The Forgotten Art of Compliments: Step by Step guide to making your compliments deadly effective

“Because it is so typically in our best interests to be consistent, we easily fall into the habit of being automatically so, even in situations where it is not the sensible way to be. When it occurs unthinkingly, consistency can be disastrous. Nonetheless, even blind consistency has its attractions.”

 

-Robert B. Cialdini, PH.D

 

“Various studies show that if prior to asking a favor, you can get a person to make a statement that is consistent with granting your request, you’re likely to get a change of attitude and then her compliance. What you want to do is have her agree to an idea or a way of thinking that will neutralize her own objection... This tactic is so highly effective because human beings have a strong need to be congruous with their attitudes, beliefs, and actions.”

 

-David J. Lieberman, PH.D

 

 

As evidenced by these two experts on persuasion, humans have a strong tendency to act consistently with their sense of self and previous statements. You’ll see how this applies to seduction, and particularly complimenting girls, in just a bit.

 

I’ve been asked this questions many a time; “I heard that you shouldn’t compliment girls, instead you should try to bring them down a notch. Should I be complimenting girls?” Of course you should be! Then I get “Well, how should I compliment girls without being creepy or weird?” I’ll get into that during this post.

 

With the popularity of Neil Strauss’ The Game and VH1’s The Pickup Artist the idea of the “neg” – making an ambiguous or negative statement to an individual in order to induce certain reactions – has brought forth the misconception that in order to seduce a woman you must bring down her ego, and never compliment her. This is simply not true.

 

Giving women some validation, and making them feel good about themselves will never hurt your game. In fact, one could argue that the simple “compliment” is Seduction’s oldest and most forgotten technique. The problem that has arisen is that women have become socially attuned to the compliment’s effectiveness. They have had so many guys come up to them with compliments that are not genuine that they are immediately skeptical of any compliment’s validity.

 

So one of the keys in complimenting a woman is to be genuine in what you say. No tricks or manipulation techniques here… the best way to compliment a woman is to actually mean it. You would be surprised how good women are at sniffing out a compliment that is not genuine.

 

I went through a phase in my “game” where I was getting laid a lot – but by a certain type of woman who bought my bullshit. The “quality” girls were getting away from me because everything I said to them was “game” and my compliments weren’t genuine.

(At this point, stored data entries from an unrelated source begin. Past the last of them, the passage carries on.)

Simulation summary

## CaMg2Au2 [P4/mmm, no. 123], neutral Au antisite on the Ca site (Au_Ca), 30 atoms per supercell
r²SCAN results
remark: doubtful: the cell's symmetry or starting geometry may have kept it from a lower structure
N(E) within ~0.4 eV of E_F: 0.402 states/eV per atom

## YbCoIn5 [P4/mmm]
r²SCAN results
remark: doubtful: the average over energy may be far from the value at the Fermi level itself, and can even change the other way
N(E) within ~0.4 eV of E_F: 1.403 states/eV per atom

## Ti3Sn [Pm-3m, no. 221], Ga at the Ti position (Ga_Ti), sublattice concentration 1/24
optB88-vdW results
N(E) within ~0.4 eV of E_F: 1.407 states/eV per atom

## Ba2Ga3Al4Ge [P-4m2], neutral Ga interstitial, 40-atom cell
HSE06 results
N(E) within ~0.4 eV of E_F: 0.240 states/eV per atom

## BaNb4O6 [P4/mmm], Ca substituting for Ba, 1 in 4
r²SCAN+SOC results
N(E) within ~0.4 eV of E_F: 0.232 states/eV per atom

## SnHf2MoS8 [C2/m]
SG4 results
N(E) within ~0.4 eV of E_F: 0.392 states/eV per atom

## CuAu-type NiPt, Ru at the Pt position (Ru_Pt), sublattice concentration 1/16
r²SCAN results
N(E) within ~0.4 eV of E_F: 0.978 states/eV per atom
spin polarisation in the vicinity of the Fermi level: -54.38 %
total spin magnetic moment of the cell: 22.49 μ_B
highest spin moment of any atom: 1.820 μ_B

## BaNi4O8 [R-3m]
PBEsol results
N(E) within ~0.4 eV of E_F: 0.661 states/eV per atom
spin polarisation in the vicinity of the Fermi level: 54.48 %
highest spin moment of any atom: 0.707 μ_B

## Ca2Ag8BiSb [P-4m2, no. 115]
r²SCAN results
N(E) within ~0.4 eV of E_F: 0.339 states/eV per atom
excess enthalpy over a mechanical mixture of F-43m CaAg4Bi and F-43m CaAg4Sb: -1.182 meV per atom

## LaPt2Zn4 [P42/mnm], neutral Pt-on-Zn antisite, 28-atom cell
HSE06 results
N(E) within ~0.4 eV of E_F: 0.323 states/eV per atom

## Ti6TaAlC4 [P-6m2]
HSE12s results
N(E) within ~0.4 eV of E_F: 0.383 states/eV per atom

## ordered Ta0.75Nb0.25Ru [P4/mmm, no. 123], Ni at the Ru position (Ni_Ru) (site 1 of 4), x_Ni = 12.5%
WC results
N(E) within ~0.4 eV of E_F: 0.872 states/eV per atom

## Sc6Sb2P [P-62m], In substituting for Sb, 25% In
OFR2 results
N(E) within ~0.4 eV of E_F: 1.143 states/eV per atom

## Sr2CaPt7Si2 [C2/m, no. 12], neutral vacancy on the Pt sublattice (V_Pt) (site 2 of 3), 36 atoms per supercell
r²SCAN results
N(E) within ~0.4 eV of E_F: 0.350 states/eV per atom

## Ru2CuAl3 [P4/nmm, no. 129], neutral vacancy on the Al sublattice (V_Al) (8-fold site), 24 atoms per supercell
r²SCAN+SOC results
N(E) within ~0.4 eV of E_F: 0.362 states/eV per atom

## La2Pd6SnGe [C2/m, no. 12]
r²SCAN results
N(E) within ~0.4 eV of E_F: 0.478 states/eV per atom
G_H: 29.43 GPa
Young's modulus (Voigt–Reuss–Hill average): 79.76 GPa
ω_max(Γ) of the simulation cell: 280.4 1/cm
excess enthalpy over a mechanical mixture of Imma LaPd3Ge and Imma LaPd3Sn: -1.814 meV per atom
Poisson's ratio from the Hill-averaged bulk and shear moduli: 0.355

## Sc4GaTe2Se [P2/m, no. 10], neutral vacancy on the Te sublattice (V_Te) (site 1 of 2), 32 atoms per supercell
r²SCAN results
N(E) within ~0.4 eV of E_F: 0.434 states/eV per atom

## B11 TiAu [P4/nmm, no. 129], Na at the Ti position (Na_Ti), sublattice concentration 1/16
r²SCAN results
N(E) within ~0.4 eV of E_F: 0.665 states/eV per atom

## Sr2Pt3Sn [R-3m, no. 166], Ba at the Sr position (Ba_Sr), sublattice concentration 1/8
LDA results
N(E) within ~0.4 eV of E_F: 0.456 states/eV per atom

## ordered PtSe1.6Te0.4 [P-3m1, no. 164], neutral Se antisite on the Pt site (Se_Pt) (site 2 of 3), 45 atoms per supercell
vdW-DF3-opt2 results
N(E) within ~0.4 eV of E_F: 0.317 states/eV per atom

## Mg5La6Ag [Cmmm, no. 65], neutral vacancy on the La sublattice (V_La) (14-fold site), 36 atoms per supercell
PBEsol results
N(E) within ~0.4 eV of E_F: 1.064 states/eV per atom

## NiCu3Al2 [P3m1, no. 156]
PBEsol results
N(E) within ~0.4 eV of E_F: 0.528 states/eV per atom

## Ba3Al5 [P6_3/mmc, no. 194], Ge at the Al position (Ge_Al) (3-fold site), sublattice concentration 1/20
MS-B86bl results
N(E) within ~0.4 eV of E_F: 0.408 states/eV per atom

## Ti8Ta4CoNi3 [I4/mmm, no. 139]
PBEsol results
N(E) within ~0.4 eV of E_F: 1.027 states/eV per atom
excess enthalpy over a mechanical mixture of P4/mmm Ti2TaNi and P4/mmm Ti2TaCo: -0.820 meV per atom

## WS3 [P6/mmm, no. 191]
r²SCAN results
N(E) within ~0.4 eV of E_F: 0.463 states/eV per atom

## TaNb3W2C3 [P3m1, no. 156], neutral Nb antisite on the Ta site (Nb_Ta), 36 atoms per supercell
PBEsol results
N(E) within ~0.4 eV of E_F: 0.392 states/eV per atom

## Sc5Si2Sb [Fmmm], Lu substituting for Sc (4-fold site), 1 in 20
optB88-vdW results
N(E) within ~0.4 eV of E_F: 1.189 states/eV per atom

## TaCuGa2 [P4/mmm, no. 123]
vdW-DF3-opt2 results
N(E) within ~0.4 eV of E_F: 0.242 states/eV per atom

## FePd2Pt2 [Cm, no. 8]
HSE12 results
N(E) within ~0.4 eV of E_F: 0.418 states/eV per atom
spin polarisation in the vicinity of the Fermi level: -47.33 %
highest spin moment of any atom: 3.776 μ_B

## TiIr2Al8 [Immm, no. 71]
r²SCAN results
remark: doubtful: the average over energy may be far from the value at the Fermi level itself, and can even change the other way
N(E) within ~0.4 eV of E_F: 0.319 states/eV per atom

## W2Ru4IrPt [Amm2, no. 38]
r²SCAN results
N(E) within ~0.4 eV of E_F: 0.520 states/eV per atom
G_H: 202.4 GPa
Young's modulus (Voigt–Reuss–Hill average): 507.2 GPa
excess enthalpy over a mechanical mixture of Cmcm WRu2Ir and Cmcm WRu2Pt: -4.183 meV per atom
Poisson's ratio from the Hill-averaged bulk and shear moduli: 0.253
longitudinal sound velocity v_l (polycrystalline): 6.017 km/s

## blue gold (AuIn2), Cr at the Au position (Cr_Au), sublattice concentration 1/8
HSE06 results
N(E) within ~0.4 eV of E_F: 0.295 states/eV per atom
spin polarisation in the vicinity of the Fermi level: -4.54 %
total spin magnetic moment of the cell: 4.505 μ_B
highest spin moment of any atom: 4.144 μ_B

Task: estimate the r²SCAN+U result for Mn1 O4 U1 [Imma].
Answer: bulk modulus 93 GPa

Task: estimate the r2SCAN result for Ag1 Ca2 Pt1 [P21/m].
Answer: net moment 0.00 μB per atom

Task: estimate the r²SCAN+rVV10 result for As1 S1 Sn1 [P-1].
Answer: theoretical least direct gap 1.40 eV

Task: estimate the r2SCAN result for the Er1 In1 Rh1 (11-21) surface [P-62m].
Answer: surface energy 1.19 J/m²

Task: estimate the the Boltzmann equation for a metal (r²SCAN, scaled by Ziman's formula, with PBEsol's spin-orbit correction) result for Ta2BC [Cmcm].
Answer: phonon-limited resistivity at 77 K by Ziman's formula in r2SCAN, with any correction for spin-orbit coupling 5.68 μΩ cm

Task: estimate the r2SCAN result for Bi1 Fe1 Mg2 O6 [R3].
Answer: largest atomic moment 3.85 μB, magnetisation 0.00 T and lead of parallel spins over the best other order -25 meV per magnetic atom

Task: estimate the Boltzmann equation in r²SCAN result for Ge [P43212].
Answer: share of the lattice thermal conductivity that is tunnelling between modes at 300 K by the Boltzmann equation in r2SCAN 0.48 %, ratio of the best direction's lattice thermal conductivity to the worst's at 300 K by the Boltzmann equation in r2SCAN 1.39, lattice thermal conductivity in its worst direction at 300 K by the Boltzmann equation in r2SCAN 13.89 W/(m K), mean width of the phonons, as a share of their frequency, at 300 K by the Boltzmann equation in r2SCAN 0.59 % and mean lattice thermal conductivity in r2SCAN at 300 K 17.5 W/(m K)
Experimentally, Ge (diamond, Fd-3m) has a thermal conductivity of 0.6 W/(cm K).

Q: What does r²SCAN, from the optical spectrum give for Ca2 Sr1 Zn4 [Immm]?
A: The plasma energy of the free electrons is 4.71 eV.

Task: estimate the r²SCAN+rVV10 result for Br2 H1 La1 [P63/mmc].
Answer: net moment 0.00 μB per atom

Q: What does r²SCAN+rVV10 give for the Be5 Se2 Te3 (116) surface [I-4m2]?
A: The surface energy is 0.70 J/m².

Task: estimate the r²SCAN+U result for As1 K1 Ni1 O4 [R-3].
Answer: volume 14.7 Å³ per atom

Q: What does r2SCAN give for MnCo2Ni8 [C2/m]?
A: The volume is 10.8 Å³ per atom.

Q: What does r2SCAN give for Cd3 S1 Te2 [Cc]?
A: The density is 5.47 g/cm³, the energy above competing phases is 20 meV/atom and the cohesive energy is 2.41 eV/atom.

Q: What does anisotropic Eliashberg theory in r²SCAN give for MoNiB2 [Pnma] (spin-orbit: if heavy)?
A: The superconducting temperature by anisotropic Eliashberg theory in r2SCAN, with any correction for spin-orbit coupling is 0.0 K.

Q: What does r2SCAN give for Y3Pd2In3 [P-62m]?
A: The density is 7.32 g/cm³, the energy above competing phases is 26 meV/atom, the cohesive energy is 4.29 eV/atom and the states at Fermi level is 0.53 per eV per atom.

Task: estimate the r2SCAN result for the Bi4 Ca3 (001) surface [Cmcm].
Answer: surface energy 0.45 J/m²

Task: estimate the r2SCAN result for Al2 C1 S1 [P-3m1].
Answer: shear modulus 28 GPa and Young's modulus 70 GPa

Task: estimate the r²SCANh result for In2Sn3S7 [P21/m].
Answer: theoretical band gap 1.14 eV

Q: What does Boltzmann equation in r²SCAN+U+rVV10 give for Co8 Li1 O16 [P-1] (remark: without scattering by spins)?
A: The lattice thermal conductivity in its worst direction at 300 K by the Boltzmann equation in r2SCAN+U is 2.03 W/(m K), the ratio of the best direction's lattice thermal conductivity to the worst's at 300 K by the Boltzmann equation in r2SCAN+U is 35.50 and the mean lattice thermal conductivity in r2SCAN+U with dispersion forces at 300 K is 45.4 W/(m K).

Q: What does r²SCAN+rVV10 give for the Cd1 Dy2 Te4 (311) surface [Fd-3m]?
A: The surface energy is 0.61 J/m².

Q: What does r²SCAN+rVV10 give for In1 Li5 S4 [Pmmn]?
A: The energy of formation is -1.32 eV per atom.

Q: What does r2SCAN give for Be1 O4 Zn3 [I-42m]?
A: The volume is 10.3 Å³ per atom.

Task: estimate the HSE06 result for Fe1 O5 Sb1 Sr1 [Pbam].
Answer: theoretical band gap 3.03 eV

Q: What does r2SCAN give for Fe1 La6 Pb2 [Fm-3m]?
A: The density is 7.61 g/cm³, the energy above competing phases is 29 meV/atom, the cohesive energy is 4.19 eV/atom and the states at Fermi level is 0.69 per eV per atom.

{"compound": "ZnInGaO4", "space_group": "R3m", "system": "Si on Ga's site, in the growth that favours it most, with chemical potentials relative to the elements of -3.15 eV for Si and -0.8 eV for Ga", "method": "r²SCAN with HSE06 band edges", "remark": "not checked against measurements", "formation energy at the VBM for charge state +1 [eV]": -1.95, "formation energy ΔE_f with the Fermi level at the center of the bandgap [eV]": -0.43}
{"compound": "2H-WS2", "space_group": "P63/mmc", "system": "Si on S's site, in the growth that favours it most, with chemical potentials relative to the elements of -0.5 eV for Si and -1.37 eV for S", "method": "r²SCAN+rVV10 with HSE06 band edges", "remark": "not checked against measurements", "formation energy at the VBM for charge state -1 [eV]": 3.27, "formation energy at the VBM for charge state -2 [eV]": 4.51, "formation energy ΔE_f with the Fermi level at the center of the bandgap [eV]": 2.48}
{"compound": "alpha-quartz GeO₂", "space_group": "No. 152", "system": "Hf_Ge center, under the most favourable growth conditions for the dopant, Δμ_Hf = -6.41 eV and Δμ_Ge = 0 eV relative to the elemental phases", "method": "r²SCAN with HSE06 band edges", "remark": "not checked against measurements", "formation energy at the VBM for charge state 0 [eV]": 1.56, "formation energy ΔE_f with the Fermi level at the center of the bandgap [eV]": 1.56}
{"compound": "InAl7N8", "space_group": "Cm", "system": "interstitial Ni, an ordered alloy, with chemical potentials relative to the elements of -0.6 eV for Ni", "method": "r²SCAN with HSE06 band edges", "remark": "a lower state may be missing; an unsure finite-size correction; not checked against measurements", "formation energy at the VBM for charge state +4 [eV]": 1.08, "formation energy at the VBM for charge state +3 [eV]": 0.66}
{"compound": "GeSi₃", "space_group": "No. 115", "system": "Moᵢ center, alloy with ordered site occupancies, growth conditions best suited to forming the defect, μ_Mo − μ_Mo(elemental) = -1.41 eV", "method": "r²SCAN with HSE06 band edges", "remark": "a lower state may be missing; not converged with the cell's size; not checked against measurements", "formation energy at the VBM for charge state -1 [eV]": 5.12}
{"compound": "low quartz (SiO₂)", "system": "Pdᵢ center, at the chemical-potential limit giving the lowest formation energy, Δμ(Pd) = 0 eV (elemental reference)", "method": "r²SCAN with HSE06 band edges", "remark": "a lower state may be missing; not checked against measurements", "formation energy at the VBM for charge state +1 [eV]": -0.35, "formation energy at the VBM for charge state 0 [eV]": 3.90, "formation energy at the VBM for charge state -1 [eV]": 10.57, "formation energy at the VBM for charge state -2 [eV]": 17.53, "formation energy ΔE_f with the Fermi level at the center of the bandgap [eV]": 3.55}
{"compound": "α-As2Te3", "space_group": "C2/m", "system": "interstitial H, in the growth that favours it most, with chemical potentials relative to the elements of -0.71 eV for H", "method": "r²SCAN+rVV10 with HSE06 band edges", "remark": "a lower state may be missing; not checked against measurements", "formation energy at the VBM for charge state +1 [eV]": 1.06, "formation energy at the VBM for charge state 0 [eV]": 1.72, "formation energy at the VBM for charge state -1 [eV]": 1.97, "formation energy ΔE_f with the Fermi level at the center of the bandgap [eV]": 1.44}
{"compound": "zinc blende CdS", "system": "Crᵢ center, at the chemical-potential limit giving the lowest formation energy, Δμ(Cr) = -0.35 eV (elemental reference)", "method": "r²SCAN with HSE06 band edges", "remark": "a lower state may be missing; the defect may not keep this charge in a larger cell; an unsure finite-size correction; not checked against measurements", "formation energy at the VBM for charge state +4 [eV]": -0.86}
{"compound": "monoclinic ZrO₂", "system": "Siᵢ center, at the chemical-potential limit giving the lowest formation energy, Δμ(Si) = -0.02 eV (elemental reference)", "method": "r²SCAN with HSE06 band edges", "remark": "a lower state may be missing; not checked against measurements", "formation energy at the VBM for charge state +3 [eV]": -6.39, "formation energy at the VBM for charge state +2 [eV]": -3.85, "formation energy at the VBM for charge state +1 [eV]": 0.83, "formation energy at the VBM for charge state 0 [eV]": 4.99}
{"compound": "rutile SnO₂", "system": "Cuᵢ center, at the chemical-potential limit giving the lowest formation energy, Δμ(Cu) = 0 eV (elemental reference)", "method": "r²SCAN with HSE06 band edges + a hydrogenic model with r²SCAN's band mass", "remark": "a lower state may be missing; not checked against measurements", "formation energy at the VBM for charge state 0 [eV]": 2.62}
{"compound": "Ta3N5", "space_group": "Cmcm", "system": "Zn on Ta's site, on the 8f site with 6 N neighbours at a mean 2.09 Å, with chemical potentials relative to the elements of 0 eV for Zn and -1.68 eV for Ta", "method": "r²SCAN with HSE06 band edges", "remark": "not checked against measurements", "formation energy at the VBM for charge state +1 [eV]": 3.94, "formation energy at the VBM for charge state 0 [eV]": 4.91, "formation energy at the VBM for charge state -2 [eV]": 7.47, "formation energy at the VBM for charge state -3 [eV]": 8.24}
{"compound": "InP", "system": "Siᵢ center, at the chemical-potential limit giving the lowest formation energy, Δμ(Si) = 0 eV (elemental reference)", "method": "r²SCAN+rVV10 with HSE06 band edges", "remark": "a lower state may be missing; an unsure finite-size correction; not checked against measurements", "formation energy at the VBM for charge state +4 [eV]": 1.48}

Computed values

[rev-vdW-DF2//r2SCAN+rVV10] otherwise hydrogen-terminated Si(110) surface, reaction Si2H6(g) → Si2H5* + H* (dissociative adsorption) at two top atoms that surface each other across a trough (bare Si and bare Si), 1.25 nm² surface cell (remark: not checked against measurements): adsorption energy before reaction (negative if bound) = -0.28 eV, reaction energy (from the separated reactants to the product) = -2.45 eV
[rev-vdW-DF2//r2SCAN+rVV10] bilayer-stepped 4H-SiC(0001), otherwise H-saturated, reaction SiH2Cl2(g) → SiHCl2* + H* (dissociative adsorption) at two neighbouring atoms of a step's edge (bare C and bare C), 2.62 nm² surface cell (remark: not checked against measurements): adsorption energy before reaction (negative if bound) = -0.30 eV, reaction energy (from the separated reactants to the product) = -3.70 eV
[r2SCAN+rVV10] α-cristobalite SiO2(101) with 4.9 single Si-OH groups per nm², reaction O-SiMe3* + H → O-SiMe2* + CH4 (ligand's removal by a hydrogen atom; following O-H* + SiMe3(NMe2) → O-SiMe3* + HNMe2; the grafted Si is bonded to one O of the surface), 1.63 nm² surface cell (remark: not checked against measurements): adsorption energy before reaction (negative if bound) = -0.02 eV, reaction energy (from the separated reactants to the separated products) = -0.65 eV, reaction energy (from the separated reactants to the adsorbed products, before desorption) = -0.82 eV, desorption energy of the gaseous product = 0.17 eV
[HSE06-D3(BJ)//r2SCAN+rVV10] β-Si3N4(0001) with 6.0 NH2 and 6.0 NH per nm², reaction Hf-N-H* + AlMe3 → Hf-N-AlMe2* + CH4 (next cycle's ligand exchange; following N-H* + HfCl4 → N-HfCl3* + HCl and then N-HfCl3* + NH3 → N-HfCl2(NH2)* + HCl and then N-HfCl2(NH2)* + NH3 → N-HfCl(NH2)2* + HCl and then N-HfCl(NH2)2* + NH3 → N-Hf(NH2)3* + HCl; the grafted Hf is bonded to one N and two NH2 of the surface), 1.50 nm² cell (remark: not checked against measurements): adsorption energy before reaction (negative if bound) = -1.96 eV, reaction energy (from the separated reactants to the separated products) = -2.31 eV, reaction energy (from the separated reactants to the separated products, at the best site found) = -2.48 eV, reaction energy (from the separated reactants to the adsorbed products, before desorption) = -2.47 eV, desorption energy of the gaseous product = 0.17 eV
[rev-vdW-DF2//r2SCAN+rVV10] hydroxylated monoclinic-phase HfO2 (-111), OH site density 2.3 per nm² terminal plus 2.3 per nm² bridging, reaction O-H* + Hf(MeCp)2Me(OMe) → O-Hf(MeCp)Me(OMe)* + MeCpH (first ligand exchange), 1.31 nm² surface cell (remark: not checked against measurements): adsorption energy before reaction (negative if bound) = -1.09 eV, reaction energy (from the separated reactants to the separated products) = -1.39 eV, reaction energy (from the separated reactants to the separated products, at the best site found) = -1.86 eV, reaction energy (from the separated reactants to the adsorbed products, before desorption) = -1.85 eV, desorption energy of the gaseous product = 0.46 eV
[ωB97M-V//r2SCAN+rVV10] Si0.5Ge0.5(100)-(2×1) slab with every dimer atom bonded to a single F, etch step (*Si)SiF3 + HF(g) → *SiH + SiF4(g) (HF breaking the last Si-Si back bond; once the site has reacted with 2 F2), site with one Si initially bonded to three F (1.56, 1.59, 1.60 Å) and one Si (2.34 Å), cell area 1.22 nm² (remark: not checked against measurements; one random arrangement of the alloy): adsorption energy before reaction (negative if bound) = -0.53 eV, reaction energy (from the separated reactants to the separated products) = -1.32 eV
[HSE06-D3(BJ)//r2SCAN+rVV10 with a CCSD(T) cluster correction] Ge(100)(2×1) with two H atoms per dimer (one on each Ge), etch step (*Ge)2(*GeH)GeH + HBr(g) → (*Ge)2(*GeH)GeBr + H2(g) (HBr replacing H), 1.28 nm² surface cell (remark: not checked against measurements): adsorption energy before reaction (negative if bound) = -0.23 eV, reaction energy (from the separated reactants to the separated products) = -0.83 eV, reaction energy (from the separated reactants to the adsorbed products, before desorption) = -0.90 eV, desorption energy of the gaseous product = 0.07 eV
[RPBE//r2SCAN+rVV10] diamond (111) face with all other surface sites capped by H atoms, reaction C2H4(g) → C2H4* (addition to dangling bonds; one C atom bonds to the bare site) at a bare C atom, H* on an C next to the site, 0.88 nm² cell (remark: not checked against measurements): adsorption energy before reaction (negative if bound) = 0.14 eV, reaction energy (from the separated reactants to the product) = 0.33 eV
[RPBE//r2SCAN+rVV10] clean Ge0.875Sn0.125(001)-2×1, strained to the lattice of Ge (−1.9%), reaction BH3(g) → BH2* + H* (dissociative adsorption) at the two atoms of one dimer (bare Ge and bare Ge), 2.56 nm² cell (remark: not checked against measurements; one random arrangement of the alloy): adsorption energy before reaction (negative if bound) = -0.87 eV
[ωB97M-V//r2SCAN+rVV10] fluorinated β-Ga2O3 (010) surface with an F coverage of 11.6 nm⁻², ligand transfer F* + SiHCl(CH3)2 → H* + SiFCl(CH3)2, which hands H to a top Ga atom (originally bonded to 3 F and 2 O), 1.37 nm² surface cell (remark: not checked against measurements; the surface is metastable, as it has a lower form): adsorption energy before reaction (negative if bound) = -0.95 eV, reaction energy (from the separated reactants to the separated products) = -0.51 eV, reaction energy (from the separated reactants to the adsorbed products, before desorption) = -1.49 eV, desorption energy of the gaseous product = 0.98 eV
[rev-vdW-DF2//r2SCAN+rVV10] bare bixbyite-type In2O3(111), ligand transfer O* + BF3 → O-BF2* + F*, which hands F to a top In atom (originally bonded to 5 O), 1.78 nm² surface cell (remark: not checked against measurements): adsorption energy before reaction (negative if bound) = -1.54 eV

The “phony” girls would buy my bullshit, and immediately be attracted to my phony persona. Needless to say this led to many unhealthy relationships.

 

In order to genuinely compliment a girl about qualities you like about her, you must know what you want in a girl. What qualities do you really enjoy being around? Our friend David the Asian Rake has a great post about this whole subject here, which I would highly recommend reading. He explains the whole concept in full detail, but I’ll give you my version of it.

 

I, like David, have 2 sets of qualities for girls I like; one set for good girls and one set for bad girls. Most girls tend to be somewhere in between, but if a girl has all my “bad girl” characteristics, she will most likely be one-night-stand/fuck-buddy material, and if she had all my “good-girl” characteristics she may be girlfriend material.

 

Here is my list. Feel free to borrow qualities from mine when making your own, but make sure your list is unique to you.

 

Bad Girl Characteristics: Spontaneous, Fun, Open-Minded, Non-Jealous, Adventurous, Independent, and Expressive

 

Good Girl Characteristics: Caring, “Chill” (someone I could just relax around), loyal, sweet, understanding, generous, positive person, considerate, reliable, ambitious

 

Once you have this list, and you notice a girl that you are attracted to displaying one of these qualities, reward her by complimenting her with it.

 

For example, I recently had a fling with a very cute, very outgoing and fun chick that was leaving the country in several weeks. When we were hanging out at a bar, I told her, “You know what I like about you? You are so darn adventurous! I feel like I could just start my night hanging out with you, have no plans whatsoever, and by the end of the night we would have completed like 8 crazy adventures and had some crazy stories to tell,” I later proceeded to tell her, “Let’s go on an adventure… I got an idea, let’s try to convince that lady with the flowers that we are married, and get some free flowers from her.” We proceeded to have our adventure, it strengthened our bond, and the end of the night ended very well.

 

The verbal structure I prefer is the simple,

1)     “You know what I like about you?”

2)     “You are so darn (characteristic you like about her)_.”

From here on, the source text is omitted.